Seeing an Apple I computer nowadays is like seeing a giant squid: it’s rare and you can’t exactly walk up to an Apple store to buy one nowadays. These were introduced in 1976, exactly 39 years ago, and were designed and hand-built by Apple co-founder Steve Wozniak.
If you are looking for one, don’t fret: there’s currently one available at auction house Christie’s. Unfortunately, to get your hands on the rare 1970s computer, you need at least $371,000 to make the first bid and at least $775,000 tops – that is if there’s no one else willing to pay more for it. Other than the computer itself, you will also receive another rare item, which Christie’s describes as “the extremely rare first manual issued by the Apple Computer Company”.
Currently, there are only 50 computers like these are known to exist – this is rather impressive considering that only 200 of these were made. When Apple released the Apple I’s successor, Apple II, the company offered discounts to Apple I users who will return their old computers. These were somehow destroyed – there are only a handful of them belonging to private collectors, while most are with museums and public displays.
The computer’s specifications are laughable in today’s standards but they were revolutionary back when they were released. The one at Christie’s contains a 6502 CPU, an 8KB of RAM (roughly the file size of the text in this entry) in 16-pin 4K memory chips, and three Big-Blue power capacitors. It also includes the Apple cassette interface card.

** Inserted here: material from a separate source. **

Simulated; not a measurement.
{"series": "The resistance of grain boundaries in CoSi (B20): twins by 180° on planes through [1-10]", "what_changes": "twice the plane's angle to (001). A member keeps its usual name, which may be another description of the same boundary.", "about": "These values are gathered from the members' own records, and the series may have further members that aren't given here. A pair of members is compared in the methods that have both. The methods disagree on it if two put it in opposite orders, each by more than any stated margin, and it's otherwise too close to tell if one is within that margin. Signs are counted likewise. A percentage is null where the mean size is within the margin. Agreement between methods doesn't show that they're right.", "quantities": [{"quantity": "the specific resistance at 300 K, in fΩ m²", "methods_and_checks": ["Landauer transmission from plane-wave DFT, in r²SCAN, PBEsol and LDA, across one flat, ordered boundary that r²SCAN relaxed from potentials' proposals. The resistance leaves out the perfect crystals' ballistic one. We found no usable measurement of the resistance of a boundary or fault in such a compound. On elemental metals' clean boundaries this method missed its lab check, as in earlier studies, since real polycrystals resisted up to several times as much."], "members": [{"member": "Σ11 (113) twin boundary, at 50.5°", "note": "In r²SCAN, PBEsol and LDA: a crystal has few channels. With 15 to 35 Å of such crystals in the slab, five boundaries' resistances varied by up to 5%, and one fault's by 15%. In r²SCAN: the program warned of cutoff below recommended. In PBEsol and LDA: the program warned of lost moment.", "r²SCAN": 49.1, "PBEsol": 33.2, "LDA": 32.3}, {"member": "Σ3 (112) twin boundary, at 70.5°", "note": "In r²SCAN, PBEsol and LDA: a crystal has few channels. With 15 to 35 Å of such crystals in the slab, five boundaries' resistances varied by up to 5%, and one fault's by 15%. In PBEsol and LDA: the program warned of lost moment.", "r²SCAN": 38.3, "PBEsol": 20.8, "LDA": 19.9}, {"member": "Σ3 (111) twin boundary, at 109.5°", "note": "In r²SCAN, PBEsol and LDA: a crystal has few channels. With 15 to 35 Å of such crystals in the slab, five boundaries' resistances varied by up to 5%, and one fault's by 15%. In r²SCAN, PBEsol and LDA: the program warned of cutoff below recommended. In PBEsol and LDA: the program warned of lost moment. In the transmission's longer slab r²SCAN leaves a force of 0.11 eV/Å on a relaxed atom.", "r²SCAN": 97.4, "PBEsol": 25.2, "LDA": 22.3}, {"member": "(110) twin boundary, at 180°", "note": "Few or none of the search's random starts led straight to this form, so a lower one may well exist. In r²SCAN, PBEsol and LDA: a crystal has few channels. With 15 to 35 Å of such crystals in the slab, five boundaries' resistances varied by up to 5%, and one fault's by 15%. In r²SCAN, PBEsol and LDA: the program warned of cutoff below recommended. In LDA: the program warned of lost moment.", "r²SCAN": 44.3, "PBEsol": 17.6, "LDA": 20.8}], "agreement": {"margin": 0.02, "all methods": {"on_each_member's_sign": {"agree": 4, "disagree": 0}, "on_each_pair's_order": {"agree": 4, "disagree": 2}}, "PBEsol against r²SCAN": {"on_each_member's_sign": {"agree": 4, "disagree": 0}, "on_each_pair's_order": {"agree": 4, "disagree": 2}, "mean_difference": -33.1, "mean_absolute_difference_as_percent_of_the_mean_size": 57.7, "mean_absolute_difference_in_changes_between_members_as_percent_of_their_mean_size": 97.8}, "LDA against r²SCAN": {"on_each_member's_sign": {"agree": 4, "disagree": 0}, "on_each_pair's_order": {"agree": 5, "disagree": 1}, "mean_difference": -33.5, "mean_absolute_difference_as_percent_of_the_mean_size": 58.4, "mean_absolute_difference_in_changes_between_members_as_percent_of_their_mean_size": 98.8}}}]}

If you are planning to hop on a plane to Britain, take note that this particular Apple I computer has not been turned on since 2005, increasing fears that it may no longer be in near-perfect condition. Take note that there are only a few engineers in the world which can help fix it – one of whom is the original designer Steve Wozniak.
Currently, there are two Apple I computers up for display in the United States which are the American Computer Museum in Bozeman, Montana, and the Computer History Museum in Mountain View, California.
The Apple I computer is part of the auction dubbed by Christie as the “Seven Centuries of Science” which also features machines like the Enigma machine used by Germany in World War II along with a brass astrolabe.
The sale is up until October 29, so you will need to gather up your funds now to jump on this sale immediately.